* **WORK REQUEST A**
Check these statements against the article on SPAM and, for each one, answer yes or no according to whether it agrees with the article, quoting the words that decide it: (i) Frank Gioffre works for clients in a single U.S. state. (ii) The CAN-SPAM act bans the use of fake source addresses. (iii) Full compliance with the CAN-SPAM act would put an end to SPAM.
* **WORK REQUEST B**
Which certifications does the article on SPAM list for its author?

* **TEXT PROVIDED**
□ □ □ □

Copyright Notice: This article is Copyright 2005 by Gioffre
Consulting. It may not be reproduced, copied, distributed, or posted on
other web sites without the express written permission of Gioffre Consulting.
Are you interested in Advanced GroupWise Administration
training?
Are you interested in implementing Anti-SPAM solutions?
Do you like a fun and interesting training environment?
Then join us for our 5th Annual Novell Training Cruise!
You get top-notch technical training and a trip to the
Caribbean!
Full Details are available at
http://www.gioffre.com/upcomingtrainingcruises.html
SPAM: The Problem and How to Combat It
by Frank Gioffre
17-Sep-2005
About the Author:
Frank Gioffre is an independent consultant who runs Gioffre Consulting. He
plans, configures, designs, and troubleshoots systems for clients throughout the
U.S. Frank focuses on Novell products (NetWare, eDirectory, ZENworks, and
especially GroupWise). His certifications include Master CNE, Master CNI, and
CDE.
The Problem
SPAM has quickly become the number one problem facing
network administrators today. The amount of SPAM received continues to grow
exponentially while federal and state governments try to come up with a
legislative solution to the issue. The CAN-SPAM Act of 2003 has been
ineffective, as the nature of SPAM and the global Internet infrastructure make
enforcement of these laws very difficult. The other problem with the CAN-SPAM
act is that it does not prohibit SPAM itself, but only prohibits the use of
misleading tactics, inaccurate subject lines, unauthorized relaying, and fake
source addresses. This means that even if we achieved 100% compliance with this
law, you still could and would receive SPAM. You can read the entire text of
the CAN-SPAM act (PDF file) here:
Controlling the Assault of Non-Solicited
Pornography and Marketing Act of 2003 (Public Law 108–187—DEC. 16, 2003).

□ □ □ □

* **LISTED RECORDS**
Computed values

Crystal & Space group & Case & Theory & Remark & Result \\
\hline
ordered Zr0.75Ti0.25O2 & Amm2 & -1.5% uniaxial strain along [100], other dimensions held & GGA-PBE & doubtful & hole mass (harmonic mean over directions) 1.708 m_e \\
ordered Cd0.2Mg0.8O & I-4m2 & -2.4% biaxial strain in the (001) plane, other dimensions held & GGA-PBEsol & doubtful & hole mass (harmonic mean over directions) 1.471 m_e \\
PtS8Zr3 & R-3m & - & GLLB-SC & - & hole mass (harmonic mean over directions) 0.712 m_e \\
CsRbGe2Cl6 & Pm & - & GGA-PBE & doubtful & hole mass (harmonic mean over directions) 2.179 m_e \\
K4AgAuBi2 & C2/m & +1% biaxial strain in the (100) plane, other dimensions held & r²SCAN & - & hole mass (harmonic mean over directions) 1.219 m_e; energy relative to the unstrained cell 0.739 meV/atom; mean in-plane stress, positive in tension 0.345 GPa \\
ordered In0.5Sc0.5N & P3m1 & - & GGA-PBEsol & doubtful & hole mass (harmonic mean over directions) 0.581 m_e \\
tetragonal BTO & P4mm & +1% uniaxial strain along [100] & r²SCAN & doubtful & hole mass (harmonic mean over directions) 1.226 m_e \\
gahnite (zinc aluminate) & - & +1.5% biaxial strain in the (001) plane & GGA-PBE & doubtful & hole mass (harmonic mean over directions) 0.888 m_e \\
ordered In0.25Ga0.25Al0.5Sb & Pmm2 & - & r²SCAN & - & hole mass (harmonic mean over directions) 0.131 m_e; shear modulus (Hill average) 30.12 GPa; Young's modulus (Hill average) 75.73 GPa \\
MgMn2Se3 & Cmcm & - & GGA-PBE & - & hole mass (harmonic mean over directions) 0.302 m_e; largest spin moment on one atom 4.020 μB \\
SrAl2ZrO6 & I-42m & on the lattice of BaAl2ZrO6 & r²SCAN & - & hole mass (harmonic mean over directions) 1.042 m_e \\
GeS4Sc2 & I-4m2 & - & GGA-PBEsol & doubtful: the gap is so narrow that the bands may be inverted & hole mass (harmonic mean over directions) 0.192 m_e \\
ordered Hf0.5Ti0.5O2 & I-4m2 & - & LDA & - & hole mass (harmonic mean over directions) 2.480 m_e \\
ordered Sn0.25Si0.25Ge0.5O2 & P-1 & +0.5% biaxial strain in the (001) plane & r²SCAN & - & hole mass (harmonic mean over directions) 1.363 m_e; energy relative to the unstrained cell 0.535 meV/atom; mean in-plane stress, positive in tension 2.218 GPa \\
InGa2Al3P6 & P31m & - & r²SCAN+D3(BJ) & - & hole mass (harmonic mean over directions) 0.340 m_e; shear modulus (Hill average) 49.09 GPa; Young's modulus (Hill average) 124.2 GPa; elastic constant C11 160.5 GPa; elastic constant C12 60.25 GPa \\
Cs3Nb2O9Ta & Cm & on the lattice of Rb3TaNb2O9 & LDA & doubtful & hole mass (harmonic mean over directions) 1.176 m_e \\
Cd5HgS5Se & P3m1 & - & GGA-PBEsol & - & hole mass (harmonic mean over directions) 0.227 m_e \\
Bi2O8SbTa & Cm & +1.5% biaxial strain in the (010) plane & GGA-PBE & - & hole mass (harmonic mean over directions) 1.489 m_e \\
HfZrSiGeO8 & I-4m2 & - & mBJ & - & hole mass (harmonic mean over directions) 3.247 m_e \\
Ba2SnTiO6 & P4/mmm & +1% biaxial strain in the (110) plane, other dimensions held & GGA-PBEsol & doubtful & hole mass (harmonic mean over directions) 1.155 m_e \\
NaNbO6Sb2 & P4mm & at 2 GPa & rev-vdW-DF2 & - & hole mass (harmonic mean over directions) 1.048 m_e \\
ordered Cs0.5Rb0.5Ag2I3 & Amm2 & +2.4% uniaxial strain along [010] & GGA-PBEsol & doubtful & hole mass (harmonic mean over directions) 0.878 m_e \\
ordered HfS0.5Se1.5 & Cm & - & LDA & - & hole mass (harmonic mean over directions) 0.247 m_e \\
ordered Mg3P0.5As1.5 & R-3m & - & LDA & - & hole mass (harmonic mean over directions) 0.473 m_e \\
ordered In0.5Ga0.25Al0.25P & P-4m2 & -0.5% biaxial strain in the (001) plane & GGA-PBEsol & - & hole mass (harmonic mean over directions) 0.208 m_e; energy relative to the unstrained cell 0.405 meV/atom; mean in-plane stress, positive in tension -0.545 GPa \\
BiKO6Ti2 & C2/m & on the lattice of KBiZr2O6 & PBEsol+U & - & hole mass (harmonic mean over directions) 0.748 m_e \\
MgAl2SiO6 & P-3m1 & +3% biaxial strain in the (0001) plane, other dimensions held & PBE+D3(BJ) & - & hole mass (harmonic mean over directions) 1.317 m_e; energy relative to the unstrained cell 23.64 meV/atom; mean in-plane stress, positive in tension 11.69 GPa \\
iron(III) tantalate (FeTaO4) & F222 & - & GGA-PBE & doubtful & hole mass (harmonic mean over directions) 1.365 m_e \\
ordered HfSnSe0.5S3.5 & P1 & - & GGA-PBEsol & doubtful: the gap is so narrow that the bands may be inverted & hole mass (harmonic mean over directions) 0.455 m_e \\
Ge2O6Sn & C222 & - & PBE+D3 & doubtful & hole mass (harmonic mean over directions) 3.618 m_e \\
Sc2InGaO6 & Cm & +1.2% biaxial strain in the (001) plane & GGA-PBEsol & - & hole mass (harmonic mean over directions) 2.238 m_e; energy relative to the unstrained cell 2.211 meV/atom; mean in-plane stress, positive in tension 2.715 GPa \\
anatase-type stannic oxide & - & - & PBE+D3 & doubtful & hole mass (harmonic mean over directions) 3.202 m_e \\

□ □ □ □

* **RESPONSE AREA A**
(i) No: "for clients throughout the U.S."
(ii) Yes: "only prohibits the use of misleading tactics, inaccurate subject lines, unauthorized relaying, and fake source addresses"
(iii) No: "even if we achieved 100% compliance with this law, you still could and would receive SPAM"

* **RESPONSE AREA B**
Master CNE, Master CNI, and CDE.